Stream Iterative Distributed Coded Computing for Learning Applications in Heterogeneous Systems

TL;DR

This paper introduces a novel joint scheduling-coding framework for heterogeneous distributed systems to minimize delay in learning applications, utilizing optimized load splitting and redundant computations.

Contribution

It proposes a new approach that combines scheduling and coding to efficiently allocate computational loads and reduce delays in heterogeneous systems.

Findings

Significantly lower delay compared to uniform load splitting.

Delay close to an ideal lower bound with minimal redundant computations.

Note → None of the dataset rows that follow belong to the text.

DFT results

Q: What does r²SCAN+rVV10 with HSE06 band edges give for a S self-interstitial (S(i)) in ordered W0.5Mo0.5S2 (space group Cmm2, no. 35) (growth conditions giving the lowest defect formation energy) (remark: further charges may be stable)?
A: The formation energy with Fermi level at valence band top (charge 0) is 2.77 eV, the formation energy with Fermi level at valence band top (charge -1) is 4.90 eV and the formation energy with Fermi level at valence band top (charge -2) is 6.79 eV.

Computed values

Calculations on Al₃NiY₃ (P1̄, no. 2) with TASK yield a D(E) averaged from about 0.4 eV below to about 0.4 eV above EF of 0.668 states/eV per atom.

Calculations on the (101̄1) AgAu₂Sn₄ surface (R3̄m, no. 166) (11.6 Å thick) with r²SCAN-L yield a D(E) averaged from about 0.2 eV below to about 0.2 eV above EF of 0.435 states/eV per atom.

With GAM, we obtain for InPdSr (P6̄2m, no. 189) a theoretical electronic band gap of 0.00 eV.

Calculations on a neutral manganese monovacancy (v_Mn) in MnV₃ (Pm3̄n, no. 223) (V-rich environment, 32 atoms per supercell) with vdW-DF3-opt2 yield a formation energy of 2.70 eV.

With AM05, we obtain for Sc2Te3 (R-3c) a harmonic average of the effective mass of holes over crystal directions of 0.148 m_e.

Calculations on a neutral As vacancy in La2AsSe (R-3m) (28-atom cell) with r2SCAN yield a D(E) averaged from about 0.4 eV below to about 0.4 eV above EF of 0.476 states/eV per atom.

With r²SCAN+D3(BJ), we obtain for the (112̄0) Mg₂Pd₃Sb surface (P3̄m1, no. 164) (4.5 Å thick) (remark: doubtful) a D(E) averaged from about 0.2 eV below to about 0.2 eV above EF of 0.307 states/eV per atom.

With PBEsol, we obtain for a neutral Zr-on-Ir antisite in Zr4IrGa (I422) (24-atom cell, from the pure elements) a formation energy of 2.45 eV.

Calculations on a thin film exposing the (001) face of Nb₃Ti₃Zr (thickness: approx. 15 Å, indexing: ordered cell, substitution: Ta for outermost Zr) with HSE06 yield a theoretical electronic band gap of 0.00 eV.

Calculations on a copper substitutional on cadmium (Cu_Cd) (site 1 of 3) in ordered CdS₀.₆Se₀.₄ (C2, no. 5) (1-in-15 replacement) with r2SCAN yield a cell spin magnetic moment of 1 μB and a maximum spin magnetic moment on a single atom of 0.380 μB.

With PBEsol, we obtain for a neutral Mn-on-Mo antisite in MoMn2Al (Fm-3m) (32-atom cell, from the pure elements) a formation energy of 0.48 eV.

Calculations on a neutral C vacancy in Al2CO (P-4m2) (32-atom cell, from the pure elements) with PBEsol+D3 (remark: doubtful: it includes the strain energy of another functional's geometry) yield a formation energy of 2.28 eV.

Calculations on a cadmium substitutional on gallium (Cd_Ga) (site 1 of 2) in Cu₁₁Ga₃ (Pm, no. 6) (1-in-6 replacement) with HSE06 yield a substitutional energy of 0.65 eV.

With MS-B86bl, we obtain for the (100) Sb₂SnSr₂ surface (P4/mbm, no. 127) (12.3 Å thick) (remark: doubtful: it includes the strain energy of another functional's geometry) a surface energy γ of 0.38 J m-2.

With HSE06, we obtain for the (112̄0) ordered Zr₀.₅Ti₀.₅B₂ surface (P6/mmm, no. 191) (6.2 Å thick) a D(E) averaged from about 0.2 eV below to about 0.2 eV above EF of 0.281 states/eV per atom.

Calculations on AuB₂Zr₂ (Cmmm, no. 65) with r2SCAN yield a D(E) averaged from about 0.2 eV below to about 0.2 eV above EF of 0.467 states/eV per atom.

Effective handling of system heterogeneity in distributed learning.

Abstract

To improve the utility of learning applications and render machine learning solutions feasible for complex applications, a substantial amount of heavy computations is needed. Thus, it is essential to delegate the computations among several workers, which brings up the major challenge of coping with delays and failures caused by the system's heterogeneity and uncertainties. In particular, minimizing the end-to-end job in-order execution delay, from arrival to delivery, is of great importance for real-world delay-sensitive applications. In this paper, for computation of each job iteration in a stochastic heterogeneous distributed system where the workers vary in their computing and communicating powers, we present a novel joint scheduling-coding framework that optimally split the coded computational load among the workers. This closes the gap between the workers' response time, and is critical to maximize the resource utilization. To further reduce the in-order execution delay, we also incorporate redundant computations in each iteration of a distributed computational job. Our simulation results demonstrate that the delay obtained using the proposed solution is dramatically lower than the uniform split which is oblivious to the system's heterogeneity and, in fact, is very close to an ideal lower bound just by introducing a small percentage of redundant computations.